For 'The Batman', Matt Reeves and Robert Pattinson are interested in placing him inside a world that's not all that different from our own. There is corruption everywhere, and faith in public institutions is all but spent. Consequences for those in power who abuse it seems to be nullified by intertwined fates. Bruce Wayne, in the middle of this, opens the movie by questioning if he's actually doing any good at all. Right from the opening salvo, Gotham is presented as a place that may not really be worth saving in the first place. This is quite similar to how Matt Reeves presented the world in the wake of 'Dawn of the Planet of the Apes' and 'War for the Planet of the Apes' - a fallen world, and one that might just deserve its sentence.
It's not that 'The Batman' is dragged down and grim, but rather it's got a feel of old-school noir about it, not unlike 'Chinatown' or 'LA Confidential'. The city is marked by constant rain and shadows, and nobody is clean and dry because of it. Compared to previous iterations of Batman, this one feels quite realistic in how it portrays all of its characters. Jim Gordon, played with quiet confidence by Jeffrey Wright, looks exhausted and ashen-faced. Bruce Wayne, when he does appear out of his body armour, is pale and stand-offish like he's been permanently traumatised - as anyone would be if their way of dealing with it is cosplay and violence. When Batman does square up to fight, he gets hit frequently but he lashes back with a ferocity that makes it more frightening. Colin Farrell's scarred-up mobster looks like he walked off the set of 'The Sopranos'. Zoë Kravitz, meanwhile, is able to hold her own and retain her own sensibility. Paul Dano as the deranged Riddler is every bit as crazed and frightening as you'd expect from him, more so when you realise that the script by Peter Craig and Reeves plays with his motivations in such a unique way, for this kind of movie.

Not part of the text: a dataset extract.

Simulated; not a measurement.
{"formula": "GdCdTiSbO7", "space_group": "Imma", "property": "magnetic ordering temperature, exchange couplings and magnons", "method": {"name": "r²SCAN fit to collinear orders' energies, with a classical Monte Carlo", "program": "The DFT code and UppASD 6.0.2", "known_error": "Our tests had too few crystals with such spins to give its error."}, "notes": ["These values belong to the calculated collinear order, which may well not be the real one, and another order would have others.", "The couplings are from the energies of collinear orders, with the relaxed crystal held. 14 runs were made, in cells of up to 44 atoms. The k-meshes have 24 to 45 points.", "The model leaves out anisotropy, which can hold a collinear order against a small gain.", "The Curie–Weiss temperature is much rougher than an ordering temperature, and can have the wrong sign where couplings compete.", "A coupling's neighbours are the number of such pairs that an atom of its first site has, on average.", "With the same couplings, quantum spins S would have mean-field and Curie–Weiss temperatures (S + 1)/S times as large as these classical ones.", "The model leaves out the spins' dipolar energy, which matters where they order at a few kelvin.", "The values leave out spin–orbit coupling.", "The remaining notes are on the crystal's structure and ground state.", "In a wide-gap oxide of Ti, V, Nb, Ta, Mo or W, the gap in r²SCAN is typically 0 to 15% below the measured edge of absorption, by our tests.", "r²SCAN can choose the wrong magnetic order, or give one to a crystal that really has none."], "caution": "Some of these results are doubtful; see the notes after them.", "structure": {"cell": {"a": 7.156, "b": 7.381, "c": 10.197}, "sites": [["Gd", "4a", 0, 0, 0], ["Cd", "4c", 0.25, 0.25, 0.25], ["Ti", "4d", 0.25, 0.25, 0.75], ["Sb", "4b", 0, 0, 0.5], ["O", "4e", 0, 0.25, 0.1266], ["O", "4e", 0, 0.25, 0.4222], ["O", "4e", 0, 0.25, 0.8234], ["O", "16j", 0.203, 0.0567, 0.6223]], "relaxed_in": "r²SCAN", "starting_structure": "a calculated one from the Materials Project"}, "values": {"neel_temperature_K": null, "mean_field_temperature_K": null, "curie_weiss_temperature_K": -5.0, "model_keeps_the_order": false, "magnon_bandwidth_meV": null, "mean_spins_with_what_they_induce_μB": {"Gd": 7.0}, "chief_couplings": [{"pair": "Gd–Gd", "distance_Å": 3.69, "neighbours": 2, "spins": "opposed", "J_meV": -0.62}, {"pair": "Gd–Gd", "distance_Å": 6.23, "neighbours": 4, "spins": "opposed", "J_meV": 0.0}, {"pair": "Gd–Gd", "distance_Å": 7.24, "neighbours": 4, "spins": "parallel", "J_meV": -0.01}]}, "ground_state": {"method": "r²SCAN", "program": "dft", "energy_above_hull_meV_per_atom": 0, "magnetic_order": "antiferromagnetic"}, "notes_on_the_results": {"notes": ["They are fitted to E = −Σ J e·e over pairs of unit vectors, so a positive J favours parallel spins. There are 6 couplings, out to 7.4 Å, which take in those of longer bonds. Of the couplings, 3 are too small to tell from none, and taken as none. The fit misses the energies by 0.00 meV per spin, where those energies span 1.3 meV per spin.", "All of one atom's couplings add up to: Gd +1.20 meV. In such a sum each counts as positive where it favours this order. In the model, parallel spins lie 1.3 meV per spin above this order, with the structure held.", "Cooled in UppASD, the model ends in another collinear order, 0.04 meV per spin below this order. That gain is 6.8% of the cooled state's energy. In that state the Gd–Gd pairs at 6.23 Å that are opposed in this order have a mean cosine of +1.00, and the Gd–Gd pairs at 7.24 Å that are parallel in this order have a mean cosine of −1.00.", "In a classical Monte Carlo (UppASD) the cooled state orders at 1.3 K, against 5.0 K in mean field. Since that state isn't the collinear order that was calculated, neither of its temperatures is given as a value."]}, "run_times": {"this_property": ["r²SCAN single point, 13 runs (spin-polarised): from 5 s (22 atoms, 45 k-points) to 35 s (44 atoms, 24 k-points) on 16 vCPUs, summing to 4.8 min.", "r²SCAN single point (22 atoms, 45 k-points, spin-polarised): 39 s on 4 vCPUs (Intel Xeon).", "UppASD, classical Heisenberg Monte Carlo temperature scan with the model's ground state (2 spins and 10 couplings per cell, supercells of some thousands of spins): 26 s on 16 vCPUs (AMD EPYC).", "Together these used 86 vCPU-minutes."]}}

Reeves' ability to create atmosphere and tension is married with a more intimate scale of action and spectacle. The set pieces have a more tactile nature than anything from the Marvel Cinematic Universe, and the intensity gives it more impact as well. Cinematographer Greig Fraser, who previously worked with Reeves on the excellent but sorely underseen 'Let Me In', allows for rough edges around the screen and is more concerned with authenticity than keeping things clean and sterile. It's refreshing for the characters, as both directors who have stewardship over the character have never allowed for this kind of raw energy.
If there's a complaint about 'The Batman', it's that it does get bogged down in its own storytelling. With a running length of three hours, 'The Batman' takes its time setting things up and is more than happy to sit in a scene and let the atmosphere wash around the screen than move things along. It's far more considered than you might expect from such a well-trodden character, being that it's full-on borrowing from David Fincher's 'Se7en' and Alan J. Pakula's 'Klute'. If there is a comparison to make with previous iterations, 'The Batman' feels more along the lines of the gothic / art deco-tinged animated series of the '90s. Given how comic-book movies are so often accused of being cut-and-paste, 'The Batman' can't be tarred with this as it's so ardently trying to set itself apart by forcing itself to slow down and give space to performance and mood.
Arguably the moodiest and most intense the character has ever been portrayed in live-action, 'The Batman' is a strong debut for Robert Pattinson in the cowl and more than lives up to the legacy of the character. The strong supporting cast, the bold vision, Michael Giacchino's operatic score, the style and the themes at work, all of it brings vitality to a character that has nearly eight decades of history on screen.